Quick Links

Feature-Request: Performance-Optimization when using limit in combination with order by on querys using union

From:	Karsten P <mr(dot)mister123(at)hotmail(dot)com>
To:	pgsql-general(at)lists(dot)postgresql(dot)org
Subject:	Feature-Request: Performance-Optimization when using limit in combination with order by on querys using union
Date:	2025-05-08 09:57:09
Message-ID:	DB7PR08MB3081636A27C077E3BB4DA2DCDA8BA@DB7PR08MB3081.eurprd08.prod.outlook.com
Views:	Raw Message \| Whole Thread \| Download mbox \| Resend email
Thread:
Lists:	pgsql-general

Hi,

i've already googled so far but didn't find anything regarding my problem..
I hope i'm here at the right place.

Following situation (this is just an simplyfied example):

suppose we have two tables, lets say

orders
- column 'order_number' -> varchar
- column 'order_date' -> timestamp

with index on order_date

and

invoices
- column 'invoice_number' -> varchar
- column 'invoice_date' -> timestamp

with index on invoice_date

and many records in both if them.

now we have a view combining both of them as

create view documents as
(
select order_number as document_number, order_date as document_date
from orders
union all select invoice_number, invoice_date from invoices
)

finding the last order placed in the database ist really easy:

select order_number from orders order by order_date desc limit 1

will result in an index scan backward on orders

same with invoices only...

but when querying the view

select document_number from documents order by document_date desc limit 1

seems to break down to
- collect all rows from orders
- combine it with all rows from invoices
- sort all rows (descending)
- limit to one row

with many data this is quite slow.

I've tested this with PG9.6 and PG14, it doesn't seem to make a
difference (correct me if i'm wrong).

So my question is: What about optimizing the query-planner that if

- a query with unions of selects is executed
- and an 'order by' in combination with 'limit' is applied on the
complete query (not only on subselects)
- and there is a matching index for each select

the order by and limit - part of the sql is also beeing applied on each
sub-select ?

actually
select document_number from documents order by document_date desc
limit 1

is beeing processed as
    select order_number from orders
    union all select invoice_number from invoices
    order by document_number desc
    limit 1

but would it be possible to let the query-optimizer expand the query to
    select order_number from (
        (select order_number, order_date from orders order by
order_date desc limit 1)
        union all (select invoice_number, invoice_date from invoices
order by invoice_date desc limit 1)

| Problem to work on |
In the message about optimizing limit with order by on union queries, which two PG versions does the writer report having tested?

| Records supplied |
Calculated properties

According to vdW-DF2, hexagonal LaBr3 (space group P63/m) has a calculated band gap of 2.60 eV. Experiment gives it a band gap of 5.3 eV.
At the PBE+U level, rutile-type cobalt difluoride shows a calculated band gap of 3.47 eV.
According to optB86b-vdW, skutterudite rhodium triantimonide has a calculated band gap of 0.00 eV.
According to PBE+U, orthorhombic ferrous orthotitanate (space group No. 74) has a calculated band gap of 0.73 eV. Experiment gives Fe2TiO4 (Fd-3m) a band gap of 2.2 eV.
At the rev-vdW-DF2 level, K2S (space group Fm-3m) shows a calculated band gap of 2.22 eV.
According to HSE06, corrected for spin-orbit coupling, full-Heusler SnHfRu2 has a calculated band gap of 0.33 eV.
According to LDA, tetragonal potassium azide (space group No. 140) has a calculated band gap of 4.15 eV.
According to PBEsol, zinc-blende mercuric telluride has a calculated band gap of 0.00 eV. In the lab, it shows a band gap of 0 eV (a semimetal, at an unstated temperature).
At the r²SCAN-L level, Ru2Ge3 (space group P-4c2) shows a calculated band gap of 0.45 eV. Experimentally, Ru2Ge3 (P-4c2) has a band gap of 0.34 eV (tetragonal high-temperature phase, high-temperature phase, gap derived from resistivity, resistivity vs temperature).
At the HSE06, corrected for spin-orbit coupling level, orthorhombic HgYCsSe3 (space group No. 63) shows a calculated band gap of 2.23 eV. In the lab, it shows a band gap of 2.54 eV (single crystal, (001) face, single-crystal optical absorption).
According to r²SCAN0, orthorhombic ZnEu2BaO5 (space group No. 62) has a calculated band gap of 4.48 eV.
At the r²SCAN+rVV10 level, scheelite strontium tungsten oxide (space group No. 88) shows a calculated band gap of 4.94 eV.
According to LAK, tetragonal Ti2Na2As2O (space group No. 139) has a calculated band gap of 0.16 eV.
At the OFR2 level, sulvanite VCu3S4 shows a calculated band gap of 1.14 eV. In the lab, it shows a band gap of 1.3 eV (infrared absorption edge).
According to HSE06, tetragonal MnPb2O4 (space group No. 114) has a calculated band gap of 2.43 eV.
According to HSE06, orthorhombic copper thiocyanate (space group No. 61) (on the r2SCAN structure) has a calculated band gap of 3.67 eV. In experiments on CuSCN (phase not stated), the band gap is 3.4 eV.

Crystal & Case & Functional & Remark & Arrhenius activation energy of desorption of the gaseous product (250 °C) [eV] & Log10 of the rate constant of desorption of the gaseous product in s⁻¹ (250 °C) \\
\hline
a-SiO2 (4.1 OH/nm²) & reaction O-H* + HfI4 → O-HfI3* + HI at a full inhibitor layer of acetic acid (bound by AcOH + OH* → C2H3O2* + H2O; 3.4 per nm²), 1.45 nm² slab cell, gas phase at 10 Pa & transition-state theory on optB88-vdW//r²SCAN+rVV10 & not checked against measurements; one patch of a glass that a learned potential made; the slab has a lower form; with estimated vibrations & 0.44 & 10.9 \\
Be2Hg2ZnS5 (I-4m2) was studied in MACE-MPA-0 (machine-learned potential), where its volume per atom equals 19.9 Å³ per atom.

Within BEEF-vdW, Ti3W2Al (P4/mmm) is found to have a volume per atom of 16.2 Å³ per atom.

BaZn2Sn (R-3m) was studied in SevenNet-0 (machine-learned potential), where its isotropic shear modulus μ (Hill approximation) equals 7.86 GPa, its E_VRH equals 21.96 GPa, its elastic stiffness c11 equals 51.46 GPa, its elastic stiffness c12 equals 34.15 GPa, its elastic stiffness c13 equals 28.08 GPa and its elastic stiffness c33 equals 41.88 GPa.

GaAlSb2 (P3m1) (+1% uniaxial strain along [0001]) was studied in HSE, where its a equals 4.333 angstrom, its length of lattice vector c equals 7.218 angstrom, its ρ_calc equals 4.813 g/cm^3, its average nearest-neighbor distance equals 2.665 angstrom, its shortest Al nearest-neighbour distance equals 2.665 angstrom and its longest center-to-vertex distance in the Al coordination polyhedron equals 2.698 angstrom.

DFT results

CdI2-type SiS₂ | r2SCAN (remark: doubtful: it includes the strain energy of another functional's geometry) | energy relative to the Ibam structure: 133.6 meV/atom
crystal & symmetry & system & theory & density of states within about 0.4 eV of the Fermi level [states/eV per atom] \\
\hline
Sc3CoIn & P63/mmc & Fe substituting for Co, 1 in 6 & DFT (LDA) & 0.917 \\
Ir5Sn7 & I4mm & Co substituting for Ir (9-fold site), 1 in 15 & r²SCAN+rVV10 & 0.351 \\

First-principles data

formula, space group, system, functional, computed lowest direct bandgap [eV]
In3Se2S, Cm, +1% biaxial strain in the (100) plane, PBE0@PBE, 1.548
Computed values

Sr3CaRh4Sn4 (I4mm) by PBEsol → density of states within about 0.4 eV of the Fermi energy 0.687 states/eV per atom, G_H 28.74 GPa, Hill-averaged Young's modulus 73.04 GPa, ω_max(Γ) of the simulation cell 199.9 cm-1, mixing enthalpy with respect to P4/nmm SrRhSn and P4/nmm CaRhSn 2.823 meV per atom, Hill-averaged Poisson ratio 0.271
La2AlPtGe2 (Pc) by optB86b-vdW → density of states within about 0.4 eV of the Fermi energy 0.612 states/eV per atom
Au2AgCd (P4/mmm) by PBEsol → density of states within about 0.4 eV of the Fermi energy 0.287 states/eV per atom, ω_max(Γ) of the simulation cell 156.8 cm-1
Zn3N2 (C2/m) by r2SCAN → density of states within about 0.4 eV of the Fermi energy 0.029 states/eV per atom
β-YAl3 (R-3m) by rSCAN → density of states within about 0.4 eV of the Fermi energy 0.321 states/eV per atom
antiperovskite La3AlC by LAK → density of states within about 0.4 eV of the Fermi energy 0.593 states/eV per atom
Ta2Nb3VN6 (P-6m2) by HSE06 → density of states within about 0.4 eV of the Fermi energy 0.183 states/eV per atom
PdSn2 (Fm-3m) by HSE06 (remark: doubtful) → density of states within about 0.4 eV of the Fermi energy 0.283 states/eV per atom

MoCl5 adsorbed on a full inhibitor layer of benzenethiol (bound by PhSH + OH* → C6H5S* + H2O; 2.7 per nm²), less one molecule per cell, on amorphous Al2O3 with 7.2 OH per nm² (1.11 nm² cell) was studied in transition-state theory on rev-vdW-DF2//r2SCAN+rVV10 (remark: not checked against measurements; one patch of a glass that a learned potential made; the slab has a lower form; with estimated vibrations), where its Arrhenius desorption activation energy of the intact molecule at 400 °C equals 1.45 eV, its log10 of the molecular desorption rate constant in s⁻¹ at 250 °C equals 5.5, its log10 of the molecular desorption rate constant in s⁻¹ at 400 °C equals 8.6 and its log10 of the molecular desorption rate constant in s⁻¹ at 550 °C equals 10.5.

a pair of neutral Ru and Hg atoms in vacuum (lowest state identified, spin-unrestricted SCF) was studied in scalar-relativistic r2SCAN, where its 2M_S at R = 0.4 Å equals 4, its 2M_S at R = 0.45 Å equals 4, its 2M_S at R = 0.5 Å equals 0.00, its 2M_S at R = 0.6 Å equals 0.00, its 2M_S at R = 0.7 Å equals 0.00 and its 2M_S at R = 0.8 Å equals 0.00.

Within ωB97X-D3(BJ), gaseous AcOnBu⁺ (doublet, rearranged, cation of: butyl acetate) is found to have a lowest O Hirshfeld atomic charge of -0.10 e, a maximum Hirshfeld partial charge among the O atoms of -0.05 e, a minimum Hirshfeld spin population on any O atom of 0.00 and a maximum Hirshfeld net spin (α − β) at any one oxygen centre of 0.08.

the gas-phase reaction MoF6 + SiH(NH2)3 → MoHF5 + SiF(NH2)3 (second reactant: a molecular model of a hydride on nitride; surface modeled: silicon nitride) was studied in PBE0-D3(BJ)//ωB97X-D3(BJ) (remark: not checked against measurements), where its activation enthalpy at 298 K relative to the separated reactants on the singlet surface equals 25.3 kJ/mol.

| Exercise response |
PG9.6 and PG14.